What is General Average?

  • General average is a principle in maritime law that requires all parties involved in a sea voyage (shipowners, cargo owners, and insurers) to proportionally share the costs of any sacrifice or expenditure deliberately made for the safety of the vessel and its cargo. For example, if cargo is jettisoned or expenses are incurred to save a vessel during an emergency, the cost of these actions is shared by all parties with an interest in the voyage, rather than falling solely on the party that suffered the loss.
  • The York-Antwerp Rules (YAR) govern how general average is calculated and distributed, providing internationally accepted guidelines on which expenses and losses qualify as general average. Over time, these rules have been updated, with the YAR 1994, YAR 2004, and YAR 2016 being some of the most commonly referenced versions.

Key Issue
The key legal question was whether the phrase “any subsequent modification” in the bills of lading included the YAR 2016, or whether this referred only to modifications strictly amending the YAR 1994.

Court’s Findings

  • The court ruled in favour of the defendants, determining that the YAR 2016 were applicable.
  • The court found that the words “any subsequent modification” reasonably encompassed new versions of the York-Antwerp Rules, including YAR 2016. A reasonable person in the shipping industry would interpret “modification” broadly, not limiting it to narrow textual amendments of YAR 1994 but including newer sets of rules promulgated to reflect modern shipping practices.
  • The claimant’s argument, based on trade materials and commentaries suggesting that YAR 2004 and YAR 2016 were entirely new sets of rules rather than modifications, was rejected. The court held that these materials did not amount to an established market understanding that could override the plain meaning of the words.
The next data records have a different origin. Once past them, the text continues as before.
[BEEF-vdW] Rb2AuCl in P4/mmm: volume = 36.3 Å³/atom
[PBEsol] La4N2O3 in C2/m: volume = 18.8 Å³/atom
[PBEsol] NaO3 in P2_1, no. 4, +1% uniaxial strain along [001]: volume = 13.4 Å³/atom; vs experiment: unstrained NaO3 (Imm2): volume = 13.33 Å³/atom (diffraction)
[rev-vdW-DF2] Rb4Li2BiSb in Amm2, no. 38, +1.5% uniaxial strain along [001]: volume = 41.4 Å³/atom
[LDA] AgMg2Ga in R3m, no. 160: volume = 18.3 Å³/atom
[r2SCAN] CaLiBi in I4/mmm, no. 139: volume = 27.9 Å³/atom
[LDA] CaWO4 in I41/a: volume = 12.2 Å³/atom; vs experiment: volume = 13.02 Å³/atom (298 K, diffraction)
[r2SCAN] Ta4SnC2As in P-6m2, no. 187: volume = 15.0 Å³/atom
[r²SCAN+SOC] KMgCuSe2 in P2/c, no. 13, at 2 GPa: volume = 24.1 Å³/atom
[PET-MAD-S 1.6 (machine-learned potential)] chalcopyrite CuBSe2, +1.5% uniaxial strain along [110]: volume = 17.0 Å³/atom
[MACE-MPA-0 (machine-learned potential)] Sc2Ga3N5 in Imm2, no. 44: volume = 12.8 Å³/atom
[r²SCAN+rVV10] spinel CdGa2O4 in Fd-3m: volume = 11.3 Å³/atom
[PBEsol] In3Al5P6As2 in R3m: volume = 22.8 Å³/atom
[MS-PBEl] Rb2ZnF6 in Fm-3m, no. 225: volume = 19.0 Å³/atom
[LDA] C11b Cr2Al in I4/mmm, no. 139: volume = 11.9 Å³/atom
[r2SCAN] LuSi2NbO8 in I-4, no. 82: volume = 9.8 Å³/atom
[r2SCAN] NaAlSnSe4 in I-4: volume = 29.6 Å³/atom
[r2SCAN] CaLaAuCu in P3m1, no. 156: volume = 26.6 Å³/atom
[HISS+SOC] Mg6AuAg in I4/mmm: volume = 20.1 Å³/atom
[HSE06] MnCo2Ge in Fm-3m: volume = 11.8 Å³/atom
[EAM (force field)] MgZrCu4 in F-43m: volume = 14.5 Å³/atom
[r²SCAN+D3(BJ)-ATM+SOC] Cd5Hg3S8 in P3m1, no. 156: volume = 25.2 Å³/atom
[HISS+SOC] PdAgSn4 in P4/mmm, no. 123: volume = 23.9 Å³/atom
[HSE06] BaAlNiGe2 in F222, no. 22: volume = 20.2 Å³/atom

How the YAR 2016 Impacted the Case

  • The application of the YAR 2016 had a significant impact on the case due to changes in how general average adjustments are calculated under these rules. Compared to the YAR 1994, the YAR 2016 introduced modernized provisions, including:
    1. The YAR 2016 provides more clarity on how salvage is treated, particularly in the context of situations where multiple parties are involved. This affects how salvage costs are shared and the speed of general average settlements.
    2. The YAR 2016 also made amendments regarding the treatment of costs for handling cargo at ports of refuge, clarifying when such costs are considered general average. These rules can lead to a broader range of expenses qualifying for general average contributions, which can be significant for both the carrier and cargo interests.
    3. Under YAR 2016, allowances for certain port-related expenses are reduced, affecting how much the carrier could claim from the cargo interests for expenses incurred during the incident.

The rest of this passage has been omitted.